◆ WHAT IS BEING ASKED: The listing below holds a line with "monoclinic Rh₂AlSi₂ &" and a later line with "orthorhombic ZnPb₂Sn₂Te₅ &". Write out those two lines and every line between them, exactly, and nothing else.
═══ DATA FOR THIS TASK ═══
KHgF3 (Pm-3m) | PBEsol | shear modulus (Hill average) 12.93 GPa | Young's modulus (Hill average) 36.08 GPa | elastic constant C11 98.50 GPa | elastic constant C12 37.04 GPa | elastic constant C44 6.59 GPa
Hg₃Zn₅S₇Se (P3m1, #156) | PET-MAD-S 1.6 (machine-learned potential) | shear modulus (Hill average) 23.13 GPa | Young's modulus (Hill average) 61.99 GPa | elastic constant C11 92.25 GPa | elastic constant C12 48.81 GPa | elastic constant C13 44.02 GPa | elastic constant C33 126.0 GPa
MgHf₂O₅ (Cmcm, #63) | LDA (remark: doubtful: it includes the strain energy of another functional's geometry) | formation energy -3.61 eV per atom
Pd₄Ag (R3̄m, #166) | LDA | density of states within about 0.2 eV of the Fermi level 1.699 states/eV per atom
W₃MoO₁₂ (I4mm, #107), under uniaxial strain of +2.4% in the [100] direction | r2SCAN (remark: doubtful: two programs disagree under PBEsol) | mean distance to the nearest neighbour 1.831 Å | shortest distance from Mo to its first shell of neighbours 1.727 Å
BaSrInVO₆ (F4̄3m, #216) | AM05 (remark: doubtful) | hole mass (harmonic mean over directions) 1.237 m_e
PbCoS₂ (P4/nmm, #129), moments aligned ferromagnetically | PBEsol | formation energy -0.38 eV per atom
Hf₆PdSn (P3, #143) | r2SCAN | volume 20.6 Å³ per atom
GdCu2 (Imma), -1.5% biaxial strain in the (001) plane | PBEsol | longest distance from Cu to its first shell of neighbours 3.086 Å | strain normal to the (001) plane 1.823 %
VNb2WSe8 (Pmm2) | r²SCAN+D3(BJ) (remark: doubtful) | magnetic moment 0.20 μB per atom
NS2 (P42nm), at 2 GPa | r²SCAN+D3(BJ) | lattice constant a 10.82 Å | lattice constant c 3.591 Å | density 2.470 g/cm³ | mean distance to the nearest neighbour 1.671 Å | shortest distance from N to its first shell of neighbours 1.559 Å | longest distance from N to its first shell of neighbours 1.644 Å; vs experimental value: NS2 (P42nm) at ambient pressure: a = 11.25, c = 3.836 Å (single crystal, single-crystal X-ray diffraction); NS2 (phase not stated) at ambient pressure: density 2.21 g/cm³
Ti₃GaN₂ (P6₃/mmc, #194), at p = 5 GPa | HISS | density of states within about 0.4 eV of the Fermi level 0.364 states/eV per atom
[r2SCAN-L] Al3Se4 (R-3m): theoretical band gap = 0.00 eV
[DFT-PBEsol] BiSc3Te2 (Immm): theoretical band gap = 0.00 eV
[DFT (LDA)] AuIrMo (P2_1/m): theoretical band gap = 0.00 eV
[DFT-HSE06] wolframite-type magnesium wolframate (P2/c), (001)-plane biaxial strain: +1%, cell clamped out of plane: theoretical band gap = 4.86 eV; vs measured: unstrained MgWO4 (P2/c): band gap = 4.95 eV (77 K, excitation threshold of thermally stimulated luminescence)
[evGW0@PBEsol] C7H6Bi2 (P2_1): theoretical band gap = 2.54 eV
[DFT-r2SCAN] Pd6ZrLa (P4/mmm): theoretical band gap = 0.00 eV
[PBEsol+D3(BJ)] ZnHgPbTe3 (I4mm): theoretical band gap = 0.00 eV
[r2SCAN+D3(BJ)] C8H6BrN3O2 (P-1), -1.2% biaxial strain in the (001) plane: theoretical band gap = 3.06 eV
r2SCAN+rVV10 gives a palladium(100) contact to ML bismuth telluride (remark: the sheet didn't stay whole) a unrelaxed work of separation of 2.901 J/m², a spacing of 1.941 Å, a work function of the contact of 5.151 eV and a change of vacuum level on adding the sheet of -0.432 eV.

DFT results

When the (012) surface of Li3Cu8 (P-1) is calculated with r2SCAN, the r²SCAN adsorption energy E_ads of molecularly adsorbed H2O is -0.67 eV. We ran r2SCAN on GaAg2Sr (211) (Pnma) and found that its vacuum work function is 3.4 eV. When MoSr3N4 (Pbca) is calculated with r2SCAN, the calculated density is 4.67 g/cm3, the decomposition energy ΔE_d (compound minus competing phases) is -65 meV per atom and the cohesive energy is 4.89 eV per atom. When the (10-10) face of TiNi (nickel titanium) (P-3) is calculated with r2SCAN, the E_ad of H using r²SCAN is -0.78 eV, the E_ad of S using r²SCAN is -3.062 eV and the E_ads(H) − E_ads(S) (r2SCAN) is 2.29 eV. We ran r2SCAN on NaCu7Sb8F48 (Fm-3m) and found that its shear modulus is 15 GPa and its Young's modulus of elasticity is 41 GPa. When CdAsP (I212121) is calculated with derived from HSE06, and from the study of doping limits (r2SCAN+rVV10, against HSE06's band edges), the energy difference between the n-type and p-type doping limits is 1.51 eV. When a neutral Pt vacancy in Ni3Pt7 (C2/m) (Pt-rich) is calculated with r2SCAN, the E_form is 1.1 eV. We ran r2SCANh on Mg8Hg4Zn3BeS16 (I-4m2) and found that its calculated band gap E_g is 2.9 eV.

DFT results

Formula & Space group & Case & experimental value & Method & Remark & Result \\
\hline
trigonal ordered AlAs₀.₅Sb₀.₅ & #156 & - & - & DFT-PBEsol & - & bulk modulus 61 GPa \\
TaNi & P4/mmm & - & - & MS0 & - & average DOS within approximately ±0.2 eV of the Fermi level 0.902 states/eV per atom; average Fermi velocity 4.497 10⁵ m/s \\
rhombohedral K₃Sc₂AlSb₃H₃ & #146 & - & - & DFT-r2SCAN & - & static k value 10 \\
monoclinic Rh₂AlSi₂ & #12 & - & - & DFT-PBEsol & - & volume 14 Å3/atom \\
Ca4S3Se & Pm-3m & - & - & DFT-PBEsol & - & volume 23 Å3/atom \\
orthorhombic ZnPb₂Sn₂Te₅ & #44 & - & - & DFT-HSE06 & - & average DOS within approximately ±0.2 eV of the Fermi level 0.046 states/eV per atom \\
rhombohedral ordered AlP₀.₂Sb₀.₈ & #160 & - & - & rMS-RPBEl & doubtful: it includes the strain energy of another functional's geometry & formation enthalpy -0.2 eV/atom \\
monoclinic BaAg₂SnS₂Se₂ & #5 & +2% biaxial strain in the (001) plane & - & DFT-r2SCAN & - & volume 28 Å3/atom \\
3R-tungsten(IV) sulfide & - & +4.5% biaxial strain in the (0001) plane & unstrained WS2 (3R, R3m): optical gap = 2.07 eV & r²SCAN+rVV10 & - & computed VBM–CBM gap 0.3 eV \\
tetragonal HfIrRhIn & #119 & - & - & DFT-PBEsol & doubtful & basal-plane Drude plasma energy ħω_p 1.918 eV \\
BeO & I4/m & - & BeO (hexagonal, P63mc): refractive index = 1.719 (293 K); BeO (wurtzite, P63mc): exciton binding energy = 175 meV & HSE06+BSE & - & binding energy of the lowest Q = 0 exciton 0.783 eV; optical gap (lowest bright exciton) 7.577 eV; real part of the complex refractive index at 589 nm with excitonic effects 1.700 \\
orthorhombic AlBAsSb & #25 & -1% biaxial strain in the (001) plane & - & DFT-r2SCAN & - & unit-cell parameter a 3.772 angstrom; cell parameter along the b axis 3.820 angstrom; lattice parameter c 5.705 angstrom; mass density 4.736 g/cm^3; mean nearest-neighbour (NN) spacing 2.287 angstrom; minimum distance from As to its nearest neighbors 2.209 angstrom \\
crystal; symmetry; functional; result
BeGeN2; Pna21; r2SCAN meta-GGA; "rms displacement along one axis at 298 K (Be) 0.066 Å; rms displacement along one axis at 298 K (Ge) 0.049 Å; rms displacement along one axis at 298 K (N) 0.057 Å"
SnSiP3; #62; r2SCAN meta-GGA; "rms displacement along one axis at 298 K (Sn) 0.106 Å; rms displacement along one axis at 298 K (Si) 0.088 Å; rms displacement along one axis at 298 K (P) 0.091 Å"
FeCrIrO6; #163; r2SCAN+U; "rms displacement along one axis at 298 K (Fe) 0.071 Å; rms displacement along one axis at 298 K (Cr) 0.064 Å; rms displacement along one axis at 298 K (Ir) 0.053 Å; rms displacement along one axis at 298 K (O) 0.071 Å"
CaSiP2; #92; r2SCAN meta-GGA; "rms displacement along one axis at 298 K (Ca) 0.109 Å; rms displacement along one axis at 298 K (Si) 0.083 Å; rms displacement along one axis at 298 K (P) 0.093 Å"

First-principles data

- calcium copper silicide (CaCu3Si2) (#12): r²SCAN (ρλ)_max (worst transport axis) 20.2 ×10⁻¹⁶ Ω m²
- yttrium magnesium rhodium antimonide (YMgRh4Sb2) (#166): r²SCAN shortest Mg–Rh distance 2.49 Å, shortest Rh–Sb distance 2.63 Å, shortest Y–Rh distance 3.02 Å
- intermetallic FePd3Au2 (#65): r²SCAN volume scaling exponent of the magnetic moment 0.14, bulk modulus under hydrostatic loading 167 GPa
- MgPt2AuO6 (Cmmm): r²SCAN bare intraband plasma frequency ħω_p 2.33 eV, minimum unscreened plasma energy over polarizations 1.21 eV, ħω of the lowest plasmon 1.12 eV, transparency bandwidth above the plasmon resonance 1.12 eV, αs (opaque sample) 73 %, fraction of daylight transmitted by a 10-nm-thick film 71 %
═══
◆ WRITTEN RESPONSE:
monoclinic Rh₂AlSi₂ & #12 & - & - & DFT-PBEsol & - & volume 14 Å3/atom \\
Ca4S3Se & Pm-3m & - & - & DFT-PBEsol & - & volume 23 Å3/atom \\
orthorhombic ZnPb₂Sn₂Te₅ & #44 & - & - & DFT-HSE06 & - & average DOS within approximately ±0.2 eV of the Fermi level 0.046 states/eV per atom \\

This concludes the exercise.